The agreement came up just eight days after the US proposed rules for Section 45X credits.
Arizona’s First Solar, Inc. has finalised two tax credit transfer agreements (TCTAs) worth up to $700 million. Associated with the 2023 Inflation Reduction Act (IRA) Advanced Manufacturing Production tax credits, the agreements were signed on December 22, 2023, making First Solar the first in its sector to undertake such a notable credit transfer.
As per the agreement details, First Solar will sell $500 million and an additional amount up to $200 million in tax credits to Fiserv, Inc., contingent on certain conditions. Fiserv agrees to purchase these credits at $0.96 for every $1 of tax credit, inclusive of associated fees and commissions to Citigroup Global Markets, Inc., with the transaction expected to take place in the first half of 2024.

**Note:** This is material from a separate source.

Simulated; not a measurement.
{"formula": "AgZn2MnSe4", "space_group": "I-42m", "property": "band gap", "method": {"name": "HSE06, without phonons or spin–orbit coupling", "program": "dft", "known_error": "In our tests HSE06 and r²SCAN disagreed on which magnets are half-metals, as on Co₂MnSi and Co₂FeSi, and we have no test of one spin's gap against measurement."}, "notes": ["HSE06 exaggerates a metal's splitting of the spins, and can make a half-metal of one that really has no such gap, or no moments.", "The calculation keeps the crystal's symmetry, so it could miss a gap that needs orbitals or charges to order, or atoms to pair.", "The remaining notes are on the crystal's structure and ground state.", "Without a U, r²SCAN can turn an insulating sulfide or selenide with moments into a metal, as r²SCAN did GaV₄S₈ in our tests, though most such metals had no gap in HSE06 either.", "r²SCAN can give a metal moments that are too large, or that the real one lacks, and can choose the wrong order."], "caution": "The crystal's structure or ground state is in some doubt; see the notes after the results.", "structure": {"cell": {"a": 5.656, "c": 11.928}, "sites": [["Ag", "2a", 0, 0, 0], ["Zn", "4d", 0, 0.5, 0.25], ["Mn", "2b", 0, 0, 0.5], ["Se", "8i", 0.2391, 0.2391, 0.3685]], "relaxed_in": "r²SCAN", "starting_structure": "a calculated one from the Alexandria database"}, "values": {"band_gap_eV": 0.0, "gap_of_one_spin_eV": 2.91}, "ground_state": {"method": "r²SCAN", "program": "dft", "energy_above_hull_meV_per_atom": 58, "band_gap_eV": 0.0, "magnetic_order": "ferromagnetic"}, "notes_on_the_results": {"notes": ["It is a half-metal in HSE06: the minority spin has a gap of 2.91 eV, with the Fermi level about 0.6 eV above the gap's lower edge.", "In r²SCAN it is a half-metal too.", "The remaining notes are on the crystal's structure and ground state.", "The Mn ions lie on a symmetry axis and, by a rough count from the net moment, may have their d level partly filled. Uniform strains that split it led to no clearly lower state, but no run started from a Jahn–Teller distortion that alternates from ion to ion. So r²SCAN could have missed a gap that needs such a distortion, or an order of the orbitals or charges."]}, "run_times": {"this_property": ["HSE06 single point with band energies, 2 runs (8 atoms, 75 k-points, bands at 7 k-points, spin-polarised): 56 to 78 s each on 16 vCPUs (AMD EPYC).", "PBEsol+U single point, 2 runs (8 atoms, 16 k-points, spin-polarised): 7 to 8 s each on 4 vCPUs (AMD EPYC).", "PBEsol+U search for the lowest filling of the orbitals (8 atoms, 16 k-points, spin-polarised, light settings): 7 s on 4 vCPUs (AMD EPYC).", "Together these used 37 vCPU-minutes."]}}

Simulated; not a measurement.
{"formula": "Rh7SnBi2Te2", "space_group": "C2/m", "property": "Mössbauer parameters", "of": {"nucleus": "119Sn"}, "method": {"name": "r²SCAN", "program": "dft", "known_error": "In our tests its isomer shifts missed 27 measured ones by 0.12 mm/s on average, and its splittings were typically a quarter off, and too large for tin(II)."}, "notes": ["The parameters are for atoms at rest. Velocities are for the γ ray of 23.87 keV. The splitting has the sign of eQVzz, for the excited level's tabulated quadrupole moment Q of −132 mb (Stone, IAEA, INDC(NDS)-0833, 2021).", "The isomer shift is against CaSnO₃ or SnO₂, from the density at the nucleus by a straight line that is fitted to the measured shifts of 27 sites. How well it ranks similar crystals hasn't been tested.", "Spin–orbit coupling is left out, which can move the gradients at and beside Sn, Bi and Te. In our tests it moved some heavy elements' by next to nothing, and Bi's in Bi₂Se₃ by over half."], "caution": "The crystal's structure or ground state is in some doubt; see the notes after the results.", "structure": {"cell": {"a": 5.659, "b": 5.682, "c": 14.93, "beta": 97.28}, "sites": [["Rh", "2a", 0, 0, 0], ["Rh", "4i", 0.1191, 0, 0.4147], ["Rh", "8j", 0.2075, 0.2499, 0.8738], ["Sn", "2b", 0, 0.5, 0], ["Bi", "4i", 0.3573, 0, 0.5874], ["Te", "4i", 0.0792, 0, 0.2373]], "relaxed_in": "r²SCAN", "starting_structure": "a calculated one from the Alexandria database"}, "values": {"sites": {"Sn": {"isomer_shift_mm_per_s": 1.32, "quadrupole_splitting_mm_per_s": 0.26, "Vzz_1e21_V_per_m2": -3.05, "asymmetry": 0.21, "Vzz_axis": "at 47° to its shortest bond (to Rh)"}}}, "ground_state": {"method": "r²SCAN", "program": "dft", "energy_above_hull_meV_per_atom": 74, "magnetic_order": "none"}, "notes_on_the_results": {"notes": ["By Löwdin's projections, Sn's valence shell holds 1.33 s and 2.69 p electrons, of which the p orbital along the axis of Vzz holds 0.94 electrons, and the two across it 0.87 each on average. These counts move charge from anions to cations, so they compare only between sites with like neighbours, and to about 0.03 electron. In our tests an imbalance of under 0.2 electron followed the gradient poorly. In a few test crystals an s electron was worth about +3.6 mm/s of shift, and a p electron −0.4.", "The remaining notes are on the crystal's structure and ground state.", "Started from a learned potential's guess instead, DFT relaxes the crystal into another form, with space group I4/mmm and 20.25 Å³ per atom, which is 4 meV per atom lower."]}, "run_times": {"this_property": ["r²SCAN single point with electric field gradients, 2 runs (12 atoms): 18 s (405 k-points) and 32 s (864 k-points) on 16 vCPUs (Intel Xeon).", "r²SCAN single point (12 atoms, 405 k-points): 29 s on 16 vCPUs (Intel Xeon).", "Together these used 21 vCPU-minutes."]}}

This rapid agreement has come up just eight days after the US Department of Treasury and Internal Revenue Service proposed rules for Section 45X credits. This demonstrates the solar industry’s quick adaptation to regulatory changes.
Mark Widmar, CEO of First Solar, highlighted the role of the IRA in promoting domestic manufacturing, stating that the agreement not only provides liquidity for manufacturers to reinvest in growth and innovation but also sets a valuable precedent for the solar industry regarding the marketability of Advanced Manufacturing Production tax credits.
The tax credits are tied to the sale of photovoltaic (PV) solar modules produced in 2023 at First Solar’s US manufacturing facilities, including its newest Ohio factory. The company’s unique vertical integration process enables it to transform a glass sheet into a solar panel in about four hours.
First Solar’s eligibility for the tax credits under Section 45X of the IRA is due to its vertical integration in PV wafer, cell, and module production. The company plans to invest over $2 billion in new facilities in Alabama and Louisiana, expanding its Ohio operations.
Alex Bradley, CFO of First Solar, pointed out the beneficial financial impact of this transaction. It is anticipated to accelerate the enhancement of the company’s cash position in the US through the monetization of Section 45X credits. This improvement in liquidity will bolster their balance sheet and support investments in growth areas like research and development. For the 2023 fiscal year, the company anticipates an impact of up to $28 million on its pre- and post-tax earnings, potentially reducing diluted earnings by up to $0.26 per share.
By 2026, First Solar aims to reach a manufacturing capacity of 14 gigawatts in the US. It is also investing up to $370 million in a dedicated R&D innovation center in Perrysburg, Ohio, expected to be completed by 2024.